Open zhouruikun opened 11 months ago
Hi, I encountered the same issue when I downloaded the checkpoint from Beit-3's GitHub repository, but I couldn't achieve the performance mentioned in the paper. Both the retrieval task and captioning task exhibited this problem. In fact, the captioning task performed even 3.0 points worse than reported in the paper. I have serious doubts about the authenticity of Beit-3's experimental results.
Hi @zhouruikun,
We release base and large models for efficient usage. In our paper, we report the performance of a giant model.

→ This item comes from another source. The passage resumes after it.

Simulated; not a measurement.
{"formula": "ZnSe", "space_group": "F-43m", "property": "Seebeck coefficient against doping and temperature", "of": {"carriers": "holes"}, "method": {"name": "Boltzmann equation at a constant relaxation time, on HSE06's bands with spin–orbit coupling, as our own script fitted them to its levels and r²SCAN's", "program": "The DFT code and BoltzTraP2 26.3.1", "known_error": "In our only tests with gaps over 1 eV in r²SCAN, on three oxides and TiCoSb, whose gaps reach 2.2 eV, it fell short of all 14 measured coefficients, typically by a third."}, "notes": ["BoltzTraP2 interpolated the bands from 87 k-points that symmetry leaves distinct, and misses further points near the edges by about 1 meV.", "Each mass is that of one parabolic band with as many holes and the same conductivity or Seebeck coefficient.", "While one sign of carrier conducts, the coefficient depends on how the relaxation time changes with energy, and not on its length. The second set of values has scattering in proportion to the density of states, which in doped crystals missed measurements by more, nearly always falling short, and sometimes had the wrong sign.", "Doping only moves the Fermi level in the static crystal's bands, which is crude at 10²¹ per cm³. Phonon drag and polarons are left out, and whether the crystal can be so doped or so heated isn't calculated.", "The remaining notes are on the crystal's structure and ground state.", "The gap in r²SCAN is typically 20 to 30% too narrow, by our tests."], "caution": "Some of these results are doubtful; see the notes after them.", "values": {"net_doping_per_cm3": [1e+18, 1e+19, 1e+20, 1e+21], "seebeck_coefficient_microvolt_per_K": {"300 K": [495, 300, 128, 43], "600 K": [596, 399, 213, 86], "900 K": [663, 466, 274, 125]}, "seebeck_coefficient_with_scattering_by_density_of_states_microvolt_per_K": {"300 K": [438, 245, 84, 17], "600 K": [531, 334, 151, 39], "900 K": [589, 391, 201, 63]}, "conductivity_over_relaxation_time_1e18_per_ohm_m_s": {"300 K": [0.043, 0.43, 4.1, 34], "600 K": [0.04, 0.4, 3.8, 33], "900 K": [0.037, 0.37, 3.6, 33]}, "fermi_level_below_the_valence_band_top_eV": {"300 K": [-0.08, -0.02, 0.07, 0.29], "600 K": [-0.23, -0.1, 0.03, 0.28], "900 K": [-0.39, -0.21, -0.02, 0.26]}, "conductivity_mass_in_electron_masses": {"300 K": [0.66, 0.66, 0.69, 0.84], "600 K": [0.71, 0.71, 0.73, 0.84], "900 K": [0.76, 0.76, 0.77, 0.85]}, "seebeck_mass_in_electron_masses": {"300 K": [1.0, 1.0, 1.1, 1.5], "600 K": [1.1, 1.1, 1.2, 1.5], "900 K": [1.2, 1.2, 1.3, 1.6]}, "highest_power_factor_over_relaxation_time_1e10_W_per_m_K2_s": {"300 K": 6.7, "600 K": 25, "900 K": 52}, "doping_at_that_power_factor_per_cm3": {"300 K": 1e+20, "600 K": 1e+21, "900 K": 1e+21}, "seebeck_coefficient_at_that_power_factor_microvolt_per_K": {"300 K": 122, "600 K": 86, "900 K": 125}, "with_a_coefficient_of_at_least_100_microvolt_per_K": {"highest_power_factor_over_relaxation_time_1e10_W_per_m_K2_s": {"600 K": 23}, "doping_at_that_power_factor_per_cm3": {"600 K": 7e+20}, "seebeck_coefficient_at_that_power_factor_microvolt_per_K": {"600 K": 101}}, "gap_of_these_bands_eV": 2.28}, "structure": {"cell": {"a": 5.666}, "sites": [["Zn", "4a", 0, 0, 0], ["Se", "4c", 0.25, 0.25, 0.25]], "relaxed_in": "r²SCAN", "starting_structure": "a measured one from the Crystallography Open Database"}, "ground_state": {"method": "r²SCAN", "program": "dft", "energy_above_hull_meV_per_atom": 0, "magnetic_order": "none"}, "notes_on_the_results": {"notes": ["The bands are r²SCAN's, corrected by a fit to HSE06's own levels at 58 k-points. Near the edges the fit misses a point that is left out of it by about 1 meV, on average.", "The bands have a gap of 2.28 eV, against a gap of 1.74 eV in r²SCAN with spin–orbit coupling.", "Within 0.3 eV of their top, the valence bands have maxima at Γ (one valley, shared by 2 bands).", "The highest power factor is sought among the dopings of 10¹⁷ to 10²¹ per cm³ that give the coefficient the carriers' own sign, and leave the Fermi level within 0.5 eV of the gap. At 600 and 900 K it is still rising at one of those limits. At 600 K its coefficient is under 100 μV/K in size, so the carriers' own conduction of heat would leave a poor thermoelectric."]}, "run_times": {"this_property": ["r²SCAN+SOC single point with band energies, 5 runs (2 atoms, 6×6×6 k-mesh): from 4 s (bands at 7 k-points) to 8 s (bands at 26 k-points) on 4 vCPUs, summing to 33 s.", "Gaussian-process model of a hybrid's correction to the bands, 3 runs: 1 s each on 4 vCPUs (AMD EPYC), summing to 3 s.", "HSE06+SOC single point with band energies, 2 runs (2 atoms, 5×5×5 k-mesh, light settings): 1.8 min (bands at 20 k-points) and 2.9 min (bands at 28 k-points) on 16 vCPUs (AMD EPYC).", "BoltzTraP2, band interpolation and Boltzmann transport (2 atoms, 8 bands, 87 irreducible k-points): 18 s on 4 vCPUs (AMD EPYC).", "BoltzTraP2, band interpolation and search for valleys (2 atoms, 8 bands, 87 irreducible k-points): 27 s on 4 vCPUs (AMD EPYC).", "Together these used 80 vCPU-minutes."]}}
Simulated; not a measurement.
{"formula": "ZnGe2VO6", "space_group": "P2_1/c", "property": "effective masses", "method": {"name": "r²SCAN+U without spin–orbit coupling or phonons, as the bare bands' conductivity masses, averaged over each edge's carriers at 300 K", "program": "The DFT code and BoltzTraP2 26.3.1"}, "notes": ["A carrier's mass is the harmonic mean over directions.", "The distance to the next band is the least at one k-point, among the states within 0.1 eV of the edge.", "The moments are held in their order, which a real crystal may have lost at 300 K. Another order, even of nearly the same energy, can halve or double a heavy mass.", "Values are capped at 50 mₑ. A heavier mass is only rough, and the interpolation's noise can make it far too light.", "These masses can depend strongly on the U, and with the same U two codes differed by a quarter in one of our tests. Real carriers in such a crystal may hop as small polarons, which are left out.", "The remaining notes are on the crystal's structure and ground state.", "In our tests on oxides, the gap in r²SCAN with a U missed measured ones by 0.5 eV on average, and was about as often too wide as too narrow.", "r²SCAN+U can choose the wrong magnetic order, or give one to a crystal that really has none."], "caution": "Some of these results are doubtful; see the notes after them.", "structure": {"cell": {"a": 9.745, "b": 9.194, "c": 5.402, "beta": 103.34}, "sites": [["Zn", "4e", 0.2425, 0.0048, 0.4563], ["Ge", "4e", 0.0599, 0.1625, 0.822], ["Ge", "4e", 0.4531, 0.1575, 0.2562], ["V", "4e", 0.247, 0.6605, 0.4653], ["O", "4e", 0.1122, 0.1834, 0.1611], ["O", "4e", 0.1249, 0.6614, 0.7506], ["O", "4e", 0.1415, 0.0122, 0.7308], ["O", "4e", 0.3635, 0.6606, 0.18], ["O", "4e", 0.371, 0.5097, 0.7126], ["O", "4e", 0.3829, 0.2147, 0.5165]], "relaxed_in": "r²SCAN+U (U = 1 eV on V)", "starting_structure": "a calculated one from the Materials Project"}, "values": {"electron_mass_mₑ": 0.43, "electron_masses_by_direction_mₑ": {"at 6° from c": 0.38, "at 6° from the normal to the bc plane": 0.45, "along b": 0.47}, "electron_density_of_states_mass_mₑ": 0.44, "effective_density_of_conduction_states_at_300_K_per_cm3": 7.2e+18, "conduction_bottom_at": "Γ", "distance_to_the_next_conduction_band_of_its_spin_eV": 1.56, "hole_mass_mₑ": "over 50", "hole_masses_by_direction_mₑ": {"along b": 37, "at 3° from the normal to the ab plane": 48, "at 3° from a": "over 50"}, "hole_density_of_states_mass_mₑ": 23, "effective_density_of_valence_states_at_300_K_per_cm3": 2.7e+21, "valence_top_at": "Γ", "distance_to_the_next_valence_band_of_its_spin_eV": 0.0}, "ground_state": {"method": "r²SCAN+U", "program": "dft", "energy_above_hull_meV_per_atom": 76, "magnetic_order": "antiferromagnetic"}, "notes_on_the_results": {"notes": ["Holes, whose edge lies at Γ: 36.9 mₑ along b, 47.7 at 3° from the normal to the ab plane and 100 at 3° from a, with a harmonic mean of 52. Their density-of-states mass, with all bands and valleys, is 22.7 mₑ. At the edge's own wavevector, the next band of its spin lies 0.06 eV lower. Among the states within 0.1 eV of the edge, that vertical distance falls to zero.", "The gap of these bands, 0.20 eV, is well under HSE06's, 1.04, but HSE06 can overstate the gaps of such compounds, so either may be the nearer.", "The real crystal may be a metal, without these band edges.", "The remaining notes are on the crystal's structure and ground state.", "Another structure of this formula, one from the Materials Project in space group C2/c, lies 6 meV per atom below the crystal."], "on_the_method": {"known_error": "We have no test on magnets or on bands as narrow as its holes', whose masses depend strongly on the functional and the U, and whose real carriers often hop as small polarons."}}, "run_times": {"this_property": ["r²SCAN+U single point with band energies, 7 runs (40 atoms, 84 k-points, spin-polarised): from 66 s (bands at 25 k-points) to 11 min (bands at 320 k-points) on 16 vCPUs, summing to 30 min.", "BoltzTraP2, band interpolation and Boltzmann transport (40 atoms, 14 bands, 253 irreducible k-points): 14 s on 4 vCPUs (Intel Xeon).", "Together these used 8.0 vCPU-hours."]}}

The base and large models we released, although achieving very good results, still fall short of the results of the giant model reported in the paper due to differences in model size.
@wenhui0924 Thank you for taking time out of your busy schedule to answer our questions.
May I ask whether the giant model you mentioned will be open sourced?
@wenhui0924 Can you release the pre-trained gaint model? After all, the performance in the Beit-3 paper is very strong, which is based on the gaint model, while the worse base and large models make it difficult for the following researchers to achieve the performance of SOTA, so that it is difficult to follow the Beit-3.
@wenhui0924 Can you release the pre-trained gaint model? After all, the performance in the Beit-3 paper is very strong, which is based on the gaint model, while the worse base and large models make it difficult for the following researchers to achieve the performance of SOTA, so that it is difficult to follow the Beit-3.
If we can't get giant model and checkpoint, maybe only use the performance report from GitHub as the SOTA.
Describe Model I am using (BEIT3):
the command I used : python -m torch.distributed.launch --nproc_per_node=1 run_beit3_finetuning.py --model beit3_large_patch16_224 --input_size 224 --task flickr30k --batch_size 16 --sentencepiece_model checkpoints/beit3.spm --finetune checkpoints/beit3_large_itc_patch16_224.pth --data_path datas/flickr30k --eval
I get result : Eval result = {"tr_r10": 99.60000514984131, "tr_r5": 98.90000224113464, "tr_r1": 90.70000648498535, "ir_r10": 96.84000015258789, "ir_r5": 94.11999583244324, "ir_r1": 77.97999978065491, "average_score": 93.02333196004231} Accuracy of the network on the 5000 test images: 93.023%
and same problems when I try to evaluate the performance of retrieval task of fine-tuned checkpoints on coco and flicker30k dataset,
does anything I mistaked?